Re: When pausing in foobar does the hdd head arm go back to it's starting position?
Reply #2 – 2024-06-08 09:01:53
This might be a weird and scientific question and maybe doesn't limit itself to foobar only and many other media software. But when I pause a track in Foobar that is stored on a harddrive does it's arm go back to the starting position? This is using Windows. How about using Linux is it the same behaviour there as well when using foobar? Does it wear the HDD platter more to use the pause button? Neither FB2K nor any other program have any control over this. Programs do not access the HDD directly, when they need data from the file system they ask the operating system for it, the operating system processes the request to convert it into low-level HDD commands which are then sent onto the HDD which returns the raw data, and the operating system interprets the raw data into a data packet to pass on to the program which asked for it. Meanwhile, multiple other programs/processes are also making requests which are queued up and interleaved with the HDD activity for FB2K. Head parking is something a modern HDD does by itself, if there is a period of inactivity or when the drive gets shut down. Different drives, optimised for different purposes, have different parking strategies. Video drives park less because they are optimised for continuous data transfer rather than burst activity. Laptop drives park the head if they detect free-fall, to minimise the risk of damage if the computer is dropped. It's not something the user gets involved with, except by choice of drive type. And there is no wear.

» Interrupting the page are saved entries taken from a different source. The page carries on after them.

Simulation summary

## Ge(100)-(2×1):H with one H per dimer atom, etch step (*Ge)2(*GeH)GeH + CF2(g) → (*Ge)(*GeH)GeH-CF2-*Ge (CF2 inserting into the Ge-Ge back bond), 1.28 nm² cell
r2SCAN+rVV10 results
remark: this method missed its lab check on barriers
E_act (adsorbed reactants → TS): 0.40 eV
saddle-point energy relative to the separated-reactant asymptote: 0.18 eV
reverse barrier: 1.70 eV
effective activation energy E_a,eff (greatest rise from any state to any later state): 0.40 eV

## H-terminated Si(100)-(2×1), one H per dimer atom, etch step (*Si)2(*SiH)SiH + H2O(g) + NH3(g) → (*Si)2(*SiH)Si(OH) + H2(g) + NH3(g) (H2O replacing H, with NH3 as the proton's relay), 1.18 nm² cell
r2SCAN+rVV10 results
remark: this method missed its lab check on barriers; the saddle may be that of another motion
E(TS) − E(adsorbed state): 0.66 eV
saddle-point energy relative to the separated reactants: -0.03 eV
backward barrier from the adsorbed product state: 0.95 eV
overall activation barrier including product desorption (maximum energy increase from any state to a subsequent one): 0.66 eV

## bare tungsten(110), reaction [C5H14NSi]* + Hf(NEtMe)4 → NEtMe* + [C5H14NSi]Hf(NEtMe)3* (Hf(NEtMe)4 = tetrakis(ethylmethylamido)hafnium) at a full inhibitor layer of (dimethylamino)trimethylsilane (bound by SiMe3(NMe2) → SiC5H14N* + ½ H2; 2.0 per nm²), 1.48 nm² cell
rev-vdW-DF2//r2SCAN+rVV10 results
remark: not checked against measurements; from a constrained structure, not a true saddle; its electronic state is in doubt
surface reaction barrier starting from the adsorbed state: 2.65 eV

## α-cristobalite SiO2(101) with 4.9 Q3 silanols (single Si-OH) per nm², reaction O-SiMe2(NMe2)* + O3 → O-SiMe2(NMeCH2-OOOH)* (oxidant's insertion; following O-H* + SiMe2(NMe2)2 → O-SiMe2(NMe2)* + HNMe2; the grafted Si is bonded to one O of the surface), 1.63 nm² cell
HSE06-D3(BJ)//r2SCAN+rVV10 results
remark: not checked against measurements; a lower path may exist; one determinant describes ozone poorly; the surface has already gained unpaired spins
barrier height referenced to the adsorbed state: 0.04 eV

## bare TiN(100) surface, reaction IMe → C5H7N2* + H* (by C-H scission, on the surface's metal atoms; IMe = 1,3-dimethylimidazol-2-ylidene), 1.16 nm² cell
RPBE//r2SCAN+rVV10 results
remark: r2SCAN+rVV10 missed its lab check on barriers
surface reaction barrier starting from the adsorbed state: 1.61 eV
ΔE‡ relative to the separated reactants: 1.39 eV

## otherwise H-terminated Si(110), reaction Cl* + H* → HCl(g) (recombinative desorption) at two bonded surface atoms (Si-Cl and Ge-H), 1.25 nm² cell
RPBE//r2SCAN+rVV10 results
remark: r2SCAN+rVV10 missed its lab check on barriers
activation energy: 2.16 eV
backward barrier from the adsorbed products: 0.10 eV
effective energy barrier including the desorption step (largest climb from any state to any later state): 2.16 eV

## amorphous TiO2 with 4.1 OH per nm², reaction O-H* + RuCpEt(CO)2 → O-Ru(C5H5)(CO)2* + C2H6 (RuCpEt(CO)2 = dicarbonyl(cyclopentadienyl)(ethyl)ruthenium), 1.46 nm² cell
HSE06-D3(BJ)//r2SCAN+rVV10 results
remark: r2SCAN+rVV10 missed its lab check on barriers; one patch of a glass that a learned potential made
surface reaction barrier starting from the adsorbed state: 1.14 eV
ΔE‡ relative to the separated reactants: -0.03 eV

## 4H-SiC(0001) with a single hydrogen atom chemisorbed on each first-layer Si atom, etch step (*C)3SiH + H(g) → (*C)2SiH2 + *C• (H• breaking the Si-C back bond, from the Si side), 0.98 nm² cell
rev-vdW-DF2//r2SCAN+rVV10 results
remark: r2SCAN+rVV10 missed its lab check on barriers; a lower path may exist; on the hexagonally stacked one of this polytype's two terraces; semilocal DFT tends to lower or remove radicals' barriers
E_act (adsorbed reactants → TS): 0.38 eV
saddle-point energy relative to the separated-reactant asymptote: 0.31 eV
reverse barrier: -0.04 eV
effective activation energy E_a,eff (greatest rise from any state to any later state): 0.42 eV

## pristine NiSi(010) in the Pnma setting, where b is the smallest lattice parameter, reaction SiMe3(NMe2) → C5H14NSi* + H* (by C-H scission; SiMe3(NMe2) = (dimethylamino)trimethylsilane), 1.13 nm² cell
optB88-vdW//r2SCAN+rVV10 results
remark: r2SCAN+rVV10 missed its lab check on barriers; the slab has a lower form
surface reaction barrier starting from the adsorbed state: 1.17 eV
ΔE‡ relative to the separated reactants: -0.16 eV

## fluorinated α-phase Al2O3(0001) with 15.3 F per square nanometre, ligand transfer F* + CCl4 → Cl* + CFCl3, which hands Cl to a top Al atom (originally bonded to 3 O and 3 F), 1.37 nm² cell
RPBE//r2SCAN+rVV10 results
remark: r2SCAN+rVV10 missed its lab check on barriers; a lower path may exist; a surface atom is also pulled from its site
E(TS) − E(adsorbed state): 2.27 eV
saddle-point energy relative to the separated reactants: 2.45 eV

## bare amorphous HfO2, reaction Hf(NMe2)4 → Hf(NMe2)3* + NMe2* (Hf(NMe2)4 = tetrakis(dimethylamido)hafnium), 1.19 nm² cell
r2SCAN+rVV10 results
remark: this method missed its lab check on barriers; one patch of a glass that a learned potential made; other bonds change too; the adsorbed molecule has a nearly broken bond
surface reaction barrier starting from the adsorbed state: 0.42 eV

## hydroxylated monoclinic ZrO2(-111), with 4.5 bridging OH per nm², reaction O-H* + SiH2(NEt2)2 → O-SiH2(NEt2)* + HNEt2 (first ligand exchange), 1.33 nm² cell
r2SCAN+rVV10 results
remark: this method missed its lab check on barriers; a higher saddle may lie on the way
barrier height referenced to the adsorbed state: 0.38 eV
ΔE_TS with reactants at infinite separation as reference: -1.49 eV
effective energy barrier including the desorption step (largest climb from any state to any later state): 1.31 eV

## hydroxylated bixbyite Y2O3(111) surface with a bridging OH density of 3.1 nm⁻², reaction OH* + EtSH → SEt* + H2O (surface group's replacement), 1.94 nm² cell
RPBE//r2SCAN+rVV10 results
remark: not checked against measurements; the product isn't quite the equation's; the saddle may be that of another motion
barrier height referenced to the adsorbed state: 0.22 eV
ΔE_TS with reactants at infinite separation as reference: 0.15 eV
backward barrier from the adsorbed products: 0.10 eV
effective energy barrier including the desorption step (largest climb from any state to any later state): 0.22 eV

## a-Si3N4 with 4.3 NH2/nm² and 4.3 NH/nm², reaction Mo(PhEt)2 → Mo(PhEt)* + PhEt (Mo(PhEt)2 = bis(ethylbenzene)molybdenum), 1.16 nm² cell
r2SCAN+rVV10 results
remark: this method missed its lab check on barriers; a lower path may exist; crowded by its periodic images; from a constrained structure, not a true saddle; its edge-sharing tetrahedra may be unusually reactive; one patch of a glass that a learned potential made; the slab has a lower form
surface reaction barrier starting from the adsorbed state: 1.82 eV

## amorphous Ta2O5 with 4.7 OH per nm², reaction O-H* + Ru(EtCp)2 → O-Ru(EtCp)* + EtCpH (Ru(EtCp)2 = bis(ethylcyclopentadienyl)ruthenium) at a full inhibitor layer of (dimethylamino)trimethylsilane (bound by SiMe3(NMe2) + H* → SiC3H9* + C2H7N; 3.9 per nm²), 1.27 nm² cell
HSE06-D3(BJ)//r2SCAN+rVV10 results
remark: not checked against measurements; crowded by its periodic images; from a constrained structure, not a true saddle; one patch of a glass that a learned potential made; the slab has a lower form
surface reaction barrier starting from the adsorbed state: 7.17 eV

## Mo(110) with 3.6 O per nm² on its terrace, etch step *MoO + *O → MoO2(g) (the Mo is an adatom, and takes O from the terrace), 1.12 nm² cell
r2SCAN+rVV10 results
remark: not checked against measurements
activation energy: 0.33 eV
backward barrier from the adsorbed product state: 0.49 eV

## amorphous WO3 with 4.1 OH per nm² (a model of tungsten's native oxide), reaction Ru(C6H6)(chd) → Ru(C6H6)* + chd (Ru(C6H6)(chd) = (benzene)(1,3-cyclohexadiene)ruthenium), 1.46 nm² cell
HSE06-D3(BJ)//r2SCAN+rVV10 results
remark: r2SCAN+rVV10 missed its lab check on barriers; a lower path may exist; from a constrained structure, not a true saddle; its electronic state is in doubt; may be too low, as electrons probably enter the slab's coarsely sampled conduction band; one patch of a glass that a learned potential made
surface reaction barrier starting from the adsorbed state: 1.56 eV
ΔE‡ relative to the separated reactants: 0.64 eV

## amorphous AlN, reaction Al-N + NH3 → Al-NH2 + H-N of one molecule with one Al-N bond, at the bond with the lowest transition state found
r2SCAN+rVV10 results
remark: barely checked against measurements; a learned potential made the glass; probably about 0.2 eV too low, to judge by coupled cluster on molecules; the search is unsure in glasses with a metal; the molecule may have easier ways to react; the attacked bond doesn't fully break; includes the molecule's move from another atom, where it may react more easily
energy barrier relative to the most stable pre-reaction complex at the bond: 0.11 eV

## otherwise clean GaAs(110), reaction H2(g) + CH3* → H* + CH4(g) (exchange with a surface group; the molecule's H atom bonds to the surface group's C atom, and the rest of the molecule stays on the surface) at a surface Ga atom, a neighbouring As bears H, 1.35 nm² cell
rev-vdW-DF2//r2SCAN+rVV10 results
remark: not checked against measurements
barrier height referenced to the adsorbed state: 1.37 eV
ΔE_TS with reactants at infinite separation as reference: 1.31 eV
backward barrier from the adsorbed products: 1.50 eV
effective energy barrier including the desorption step (largest climb from any state to any later state): 1.37 eV

## clean Ge(001)-(2×1) apart from the reaction site, reaction Cl* + H* → HCl(g) (recombinative desorption) at the two atoms of one dimer (Ge-Cl and Sn-H), 2.56 nm² cell
rev-vdW-DF2//r2SCAN+rVV10 results
remark: r2SCAN+rVV10 missed its lab check on barriers
activation energy: 1.23 eV
backward barrier from the adsorbed products: 0.24 eV
effective energy barrier including the desorption step (largest climb from any state to any later state): 1.23 eV

## InF3(01-12) surface, ligand transfer F* + BCl3 → Cl* + BFCl2, which hands Cl to a top In atom (originally bonded to 6 F; already with 1 Cl in place of as many F), 1.17 nm² cell
RPBE//r2SCAN+rVV10 results
remark: r2SCAN+rVV10 missed its lab check on barriers
E(TS) − E(adsorbed state): 1.26 eV
saddle-point energy relative to the separated reactants: 1.05 eV
backward barrier from the adsorbed product state: 1.93 eV
overall activation barrier including product desorption (maximum energy increase from any state to a subsequent one): 1.26 eV

## O-covered Ru(0001) (8.9 O atoms per nm² on the terrace), etch step *RuO + *O → RuO2(g) (the Ru is an adatom, and takes O from the terrace), 1.01 nm² cell
RPBE//r2SCAN+rVV10 results
remark: not checked against measurements
activation energy: 0.48 eV
backward barrier from the adsorbed product state: 0.77 eV

## F-covered Ir(111) (3.9 F atoms per nm² on the terrace), etch step *IrF3 + *F → IrF4(g) (the Ir is an adatom, and takes F from the terrace), 1.02 nm² cell
RPBE//r2SCAN+rVV10 results
remark: not checked against measurements; a higher saddle may lie on the way; a structure isn't fully relaxed
activation energy: 0.85 eV
backward barrier from the adsorbed product state: 0.22 eV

With a disk spinning at 5,000 RPM, do you think a drive would last very long if there was wear? The heads fly over the surface of the disk on a cushion of air like a hovercraft, and the only risk of wear is if the heads move when the disk isn't spinning or if a mechanical shock overcomes the cushion. That's why portable drives park the heads when they detect zero G – so the impending impact does not knock them into the data surface. In short: there's no need to worry about it.